Israel prevents Palestinians from accessing agricultural lands to make settlers ‘comfortable’

Israeli forces on Friday prevented Palestinians from accessing areas around the Wadi Qana valley west of Deir Istiya village in northern Salfit in the central occupied West Bank, in order to create a “comfortable atmosphere” for illegal Israeli settlers in the area.

Member of the Deir Istiya Municipality Nathmi Salman said that Israeli authorities closed the entrance of Wadi Qana, preventing Palestinians from entering the area from 8 a.m to 3 p.m Friday to provide a “comfortable atmosphere” for Israeli settlers from the nearby Karnei Shomron settlement who organize an annual “spring march” in the area, reported Ma’an News Agency.

According to Salman, Israeli forces had put up signs in Hebrew reading “no entry” late Thursday and informed farmers that the area was closed by Israeli forces on Friday.

Salman said that Israeli settlers arrived in the area early Friday with power generators and “entertainment tools.”

An Israeli army spokesperson said they were looking into reports.

Several Israeli settlements surround the Wadi Qana area, including the Immanuel and Karnei Shomron to the north, and Yaqir and Nofim to the south.

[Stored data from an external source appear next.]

DFT results

## As₄Te₄ in P2₁/c, monoclinic
r2SCAN results
computed min. direct gap: 0.95 eV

rhombohedral Al2GeTe4 (space group R-3m, #166) by r2SCAN+rVV10 => cell volume per atom 31.1 Å3/atom
4H-SiC sample with 10^17.8 aluminum impurity atoms per cubic centimeter, grown at an anion share of 1 and a temperature of 1600 °C by HSE06 defect energies in mass action => base-10 logarithm of the hole concentration per cm³ 16.91, supersaturation (μ − μ_sat) -1.17 eV
orthorhombic LiDyO2 (space group Pnma, #62) by r²SCAN => E_f -3.20 eV/atom
tetragonal ScCuGa3 (space group I4mm, #107) by r²SCAN => calculated density 6.38 g/cm3, decomposition energy (negative if stable) 53 meV per atom, cohesive energy of the solid 3.68 eV/atom, density of states at the Fermi level 0.19 per eV per atom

## As2Ba2Be2Mn2Te5Zn2 (I-4m2), (110) slab
r²SCAN+rVV10 results
surface energy: 0.76 J/m²

## Mo6Co5Si7 (Ama2)
r2SCAN results
shear modulus: 154.3 GPa
tensile modulus: 389 GPa

## Ca2MoO4 (Pbca)
r²SCAN+U results
highest magnetic moment on any atom: 1.06 Bohr magnetons
net magnetization: 0.00 T
energy of the lowest non-ferromagnetic order relative to the ferromagnetic state: -43 meV per magnetic atom

## Fe4KN4 (I4/m), (100) slab
r2SCAN results
surface energy: 0.89 J/m²

## F8InTa (Fmm2)
r²SCAN+rVV10 results
density ρ: 6.08 g/cc
energy relative to competing phases: -7 meV atom⁻¹
cohesive energy: 5.04 eV/atom

## ordered Sn0.8Si0.2 (P-6m2)
r2SCAN results
formation energy: 0.12 eV/atom

## GeNbO5Sb (P21/c)
r²SCAN+rVV10 results
magnetic moment: 0.00 μB/atom

## LiCo2O4 (C2/c)
r²SCAN+U results
density ρ: 4.96 g/cc
energy relative to competing phases: 7 meV atom⁻¹

## GeMoO4 (I41md)
r²SCAN+U results
volume per atom: 10.4 Å3/atom

## Mn2Ni2GaAs (P21/m), (101) surface
r2SCAN results
workfunction: 4.36 eV

## Ag2MnS8V3 (P213)
r²SCAN+rVV10 results
volume per atom: 18.5 Å3/atom

## Co5Ge (Cmmm)
r²SCAN+DMFT at 600 K with a fixed double counting results
magnetic-ion PDOS normalized to the total DOS at the poorer DMFT gap edge (0 when the gap is absent or determined by a wide band): 0.00 %

## AgAl2LiS4 (Pc)
r²SCANh results
magnetic moment: 0.00 μB/atom

## Hf4Ta3 (P6/mmm), (10-12) slab
r2SCAN results
workfunction: 3.90 eV

## CMn7 (P-1)
r2SCAN results
highest magnetic moment on any atom: 3.75 Bohr magnetons
net magnetization: 0.00 T
modulus of the electron spin polarization P(EF): 0.00 %
energy of the lowest non-ferromagnetic order relative to the ferromagnetic state: -170 meV per magnetic atom

## AlGa2Ho4Si2 (C2/m)
r2SCAN results
volume per atom: 21.4 Å3/atom

## CrNi2O6Os (R-3)
r²SCAN+U results
magnetic moment: 0.40 μB/atom

## BeGa2SiP4 (I-4)
r²SCAN+rVV10 results
density ρ: 3.42 g/cc
cohesive energy: 4.10 eV/atom

## Y2MnNi2Ge5 (Ibam)
r2SCAN results
compression modulus: 100 GPa

## FSe2Y (P21/c)
r²SCAN+rVV10 results
formation energy: -2.15 eV/atom

## Mg5VO6 (P-3m1)
r2SCAN results
volume per atom: 9.4 Å3/atom

## AlMg3N4Sc (Pna21)
r2SCAN results
volume per atom: 12.4 Å3/atom

## BaCu2Ni2F12 (Pn-3), (100) surface
r²SCAN+U results
workfunction: 7.54 eV

## W3Ru3Cd (P4/nmm)
r2SCAN results
volume per atom: 15.8 Å3/atom

## LiO6RuTiZn (R3)
r²SCAN+U results
formation energy: -2.08 eV/atom

## BiNb6Sb (Pm-3), (111) slab
r2SCAN results
workfunction: 3.83 eV

## MnAl3Ge (P21)
r2SCAN results
volume per atom: 15.0 Å3/atom

## MnNiO5Pt (P-1)
r²SCAN+U results
magnetic moment: 0.00 μB/atom

## O7RuTeTi (P21/c)
r²SCAN+rVV10 results
density ρ: 6.00 g/cc
energy relative to competing phases: 76 meV atom⁻¹
cohesive energy: 5.12 eV/atom

## KNi2O6Sr2 (P-1)
r²SCANh results
remark: the magnetic order is undecided
highest magnetic moment on any atom: 0.85 Bohr magnetons
net magnetization: 0.08 T
energy of the lowest non-ferromagnetic order relative to the ferromagnetic state: -1 meV per magnetic atom

## As4Ba3Mo2 (C2/c)
r2SCAN results
magnetic moment: 0.00 μB/atom

## Mg6O9Ti2 (C2/m)
r²SCAN+U results
volume per atom: 9.8 Å3/atom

[PBEsol] (001) surface of silicon after addition of 4 O and 1 H (geometry 752007): ΔE vs. initial structure = 0.03 eV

DFT results

Formula & Symmetry & System & Method & Result \\
\hline
AlCdCl4 & P-1, #2 & - & r2SCAN+rVV10 & minimum optical phonon frequency at q = 0 24 cm^-1; wavenumber of the highest vibrational mode at the Brillouin zone center with TO–LO splitting 536 cm^-1 \\
SrB2F8 & I4/m, #87 & - & HSE06, on the structure from r2SCAN+rVV10 & ion-clamped dielectric constant from the HSE06 hybrid functional 1.68 \\
rocksaline WMgN2 & - & temperature: 300 & Boltzmann equation in r2SCAN & direction-averaged lattice contribution to the thermal conductivity at 300 K from Boltzmann transport theory at the r2SCAN level 78.07 W m⁻¹ K⁻¹; off-diagonal share of the lattice thermal conductivity at 300 K from r2SCAN Boltzmann transport 0.0 % \\
In2Ta4O11 & R-3c & - & HSE & volume per atom 12.6 Å^3/atom \\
According to r2SCAN+D3(BJ), CBr2Se4 in Pna21 (at 1 GPa) has a longest distance from C to its first shell of neighbours of 1.852 Å and a change in volume of -6.042 %. At the DFT-LDA level, HfAuB4 in P6/mmm shows a volume of 10.0 Å³/atom. At the GGA-PBEsol level, Ba2H2Se in No. 139 shows an elastic Debye temperature of 221.8 K. At the GGA-PBEsol level, ordered Sc0.5Al0.5N in No. 12 (fixed GaAlN2 cell) shows a static permittivity of 27.5. According to GW (G0W0 from r2SCAN), selenium(IV) oxide in No. 135 (under uniaxial strain of -3.6% in the [100] direction, other dimensions fixed) has a calculated smallest direct gap of 5.483 eV and a median energy of the optical transitions of 8.924 eV. At the DFT-LDA level, AsBiSe2Te in No. 166 (remark: doubtful: it includes the strain energy of another functional's geometry) shows an energy of formation of -0.15 eV/atom. According to MACE-MPA-0 (machine-learned potential), ordered MgGeSb1.5P0.5 in No. 5 has an energy of formation of -0.11 eV/atom. According to HISS, FeNi in No. 166 has a net moment of 1.98 μB/atom. Experimentally, Fe0.5Ni0.5 (alloy, Fm-3m) has a saturation moment per atom of 1.56 μB (single crystal, 300 K, disordered, volume magnetization). At the GGA-PBEsol level, Pt5NiPdSi2 in I-4m2 (-0.5% biaxial strain in the (001) plane) shows a density of states within about 0.2 eV of the Fermi level of 0.661 states/eV per atom, an energy relative to the unstrained cell of 0.439 meV/atom and a mean in-plane stress, positive in tension of -1.075 GPa. According to GGA-PBEsol, Na2ScRuO6 in P4/mmm (P4/mmm order with 67% unlike pairs) has a density of states within about 0.4 eV of the Fermi level of 0.444 states/eV per atom, a spin polarisation near the Fermi level of 17.55 % and a largest spin moment on one atom of 0.207 μB. According to AM05, CuPd in No. 166 has a density of states within about 0.2 eV of the Fermi level of 0.479 states/eV per atom and a mean Fermi velocity of 6.153 10⁵ m/s. At the evGW0@r2SCAN level, In2O3 in Cmc21 (+3% biaxial strain in the (001) plane, other dimensions held) shows a calculated smallest direct gap of 2.598 eV. As measured, In2O3 (Ia-3) has an optical gap of 3.75 eV (undoped).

r²SCAN predicts that In6Ga2Te6SeS [P1] (remark: doubtful: it includes the strain energy of another functional's geometry) has an energy of mixing from In3GaTe3Se and In3GaTe3S in the Cm structure of 0.309 meV/atom.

First-principles data

| Compound | Space group | System | Functional | Remark | Result | measured |
|---|---|---|---|---|---|---|
| 4H-germanium | - | sheared by +4.5% between the [11-20] and [1-100] axes | r2SCANh | - | calculated smallest valence-to-conduction band gap at the same k-point 0.464 eV | - |
| Cd5Sc4Ti | P4/mmm | - | rev-vdW-DF2 | - | density of states N(E) averaged over approximately EF ± 0.2 eV 1.083 states/eV per atom; electron spin polarization in an energy window around EF 0.81 %; largest local spin magnetic moment μ_spin 0.673 Bohr magnetons | - |
| Ca2Lu3O8Sc | Cm | - | MS1 | doubtful: it includes the strain energy of another functional's geometry | formation energy -3.5 eV per atom | - |
| L12 Fe3Pt | Pm-3m | - | BEEF-vdW | - | C33 175.2 GPa; C44 51.49 GPa; largest local spin magnetic moment μ_spin 2.757 Bohr magnetons | ordered moment = 2.7 μB (ordered fcc, for Fe) |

When hexagonal C₂NNb₃(101̄2) in P6₃/mmc is calculated with r2SCAN, the workfunction is 3.6 eV. When tetragonal AlMoNb₂ in P4₂/mmc is calculated with r2SCAN, the volume per atom is 17 Å³/atom. We ran r2SCAN on triclinic GeOs₂S₄Si in P1 and found that its volume per atom is 17 Å³/atom. We ran r2SCAN+rVV10 on rhombohedral AsGe₂Si in R3̄m and found that its volumetric mass density is 4.62 g/cm^3, its energy above the convex hull of competing phases is 57 meV atom⁻¹, its energy of cohesion is 4.00 eV per atom and its density of states at the Fermi level is 0.01 per eV per atom.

Within r2SCAN+U, Cr2Mg2O7 [P-1, #2] is found to have a mean Bader charge (Mg) of 1.77 e, a mean Bader charge (Cr) of 2.13 e and a mean Bader charge (O) of -1.11 e.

According to Israeli human rights NGO B’Tselem, the central section of Wadi Qana, which is one of the tributaries of the Yarkon River, includes several springs and is located in Area C — the more than 60 percent of the West Bank under full Israeli security and civilian control.

The land in the central section of the wadi is owned by Palestinians, mainly by residents of Deir Istiya, who use the land for farming and grazing.

“Over the course of many generations, and up to the 1990s, village families used to live in the wadi, relying on the springs for drinking water and for irrigating vegetable patches and citrus trees. To this day, residents of Deir Istiya and other neighboring villages go for a dip in the stream and relax on its banks,” B’Tselem said in a 2015 report.

According to B’tselem, over the years, the nearby settlements and outposts have discharged their wastewater into the wadi, spoiling the springs and harming the farmers’ water sources, eventually forcing the fifty Palestinian families who lived in the wadi to move to Deir Istiya in the 1990s.